Chris Jones and his staff at Willie B's Kitchen and Lounge did everything they could do to keep a man with a gun behaving erratically out of their Buchanan Street restaurant on Sunday night.
Jones and a security guard confronted the man, who pointed the gun at them and threatened them multiple times. Jerome Wilson, who manages the restaurant, also went outside to help.
"I don't know his mental state. I've seen that guy several times before ... but never with a gun," Jones said. "He wasn't right."
Jones asked Wilson to call the police around 6:40 p.m. while they tried to hold the man off. Around 40-50 people were still inside the restaurant at the time. Willie B's sits amid a string of tightknit, Black-owned businesses along Buchanan Street, according to Jones.
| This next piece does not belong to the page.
At the PBEsol on HSE06 geometries level, the mean line of the regular Ga atoms inside the Al0.25Ga0.75As in a stack of coherently strained Al0.25Ga0.75As on GaAs(001) (remark: one small model of the interface; the alloy is an ordered stand-in) shows an RMS deviation of per-atom initial-state Ga 2p shifts from their mean of 0.00 eV. According to PBEsol on HSE06 geometries, the mean line of the regular Ga atoms inside the GaN in a stack of Al2SiO5 layer on the (0001) surface of GaN (remark: one small model of the interface) has an RMS deviation of per-atom initial-state Ga 2p shifts from their mean of 0.05 eV. According to PBEsol on HSE06 geometries, the mean line of the regular Ga atoms inside the amorphous InGaZnO4 in a stack of Al2O3 on InGaZnO4 (both amorphous) (remark: one small model of the interface) has an RMS deviation of per-atom initial-state Ga 2p shifts from their mean of 0.19 eV. At the PBEsol on HSE06 geometries level, the mean line of the regular Ga atoms inside the GaAs in a stack of HfO2/GaAs(001) stack (Ga-terminated substrate) (remark: one small model of the interface) shows an RMS deviation of per-atom initial-state Ga 2p shifts from their mean of 0.05 eV.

Jones said he saw the man throw something on the ground as a police officer approached. He thinks it was the gun, but he was too far away to be certain.
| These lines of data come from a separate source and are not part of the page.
crystal & symmetry & theory & remark & result \\
\hline
Ca2TaHfO6 & R3 & AM05 & - & theoretical bandgap 0.00 eV \\
TiV2Mo intermetallic & Fm-3m, No. 225 & HISS & - & N(E) within ~0.2 eV of EF 1.362 states/eV per atom; avg. Fermi velocity vF 4.358 10⁵ m/s \\
copper gallium aluminum selenide Cu2GaAlSe4 & Aem2, No. 39 & PET-OMAD-S (machine-learned potential) & without LO-TO splitting & ω_max(Γ) 378 cm-1 \\
Sr3NiO4 & R-3c & MACE-MPA-0 (machine-learned potential) & - & average volume per atom 16.0 Å³ per atom \\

When the police first arrived, Wilson said, he felt relieved and hoped officers would de-escalate the situation. When he saw the officer pick up his pace toward the man and take a stance, that feeling changed.
"I knew it was over," Wilson said.
Wilson was on the phone with a 911 dispatcher as the shots rang out.
"Don't shoot him!" Wilson cried out repeatedly as he paced, fell to his knees and wept. His anguished reaction was captured in audio of his 911 call later released by the Metro Nashville Police Department.
The man died. He had not yet been identified Monday evening as police were working to notify his next of kin. The shooting is under investigation by the Tennessee Bureau of Investigation.
Both Jones and Wilson said they had hoped police would ease the situation, but they had debated whether or not to call 911. Monday evening, Jones said he was traumatized and hadn't slept. He was still wrestling with the decision to call police.
"I just hate that he had to lose his life," Jones said. "I wish something else could've been done.... I did what I felt like I needed to do to keep my staff and my customers safe. That was my only concern. I did the best I could."
Warning: This video may be upsetting to some viewers.
'We're just trying to build a community'
Both Wilson and Jones are Memphis natives and connected through mutual friends. They've worked to build Willie B's since it first opened in the bustling Buchanan Arts district in summer 2020. Other businesses dot the area, including the original location of Slim & Husky's Pizza Beeria, Minerva Avenue, The Rollout, the Buchanan Arts building, a photo studio and a gallery.
While they are shaken by what happened, Jones and Wilson also don't want it to cast a bad light on their community.
"We feel like it's safe over here," Jones said. "This could've happened anywhere."
Wilson said he's proud of what they've built in North Nashville and hopes that continues.
"These businesses give back to each other, give back to the community," Wilson said. "We're just trying to build a community up."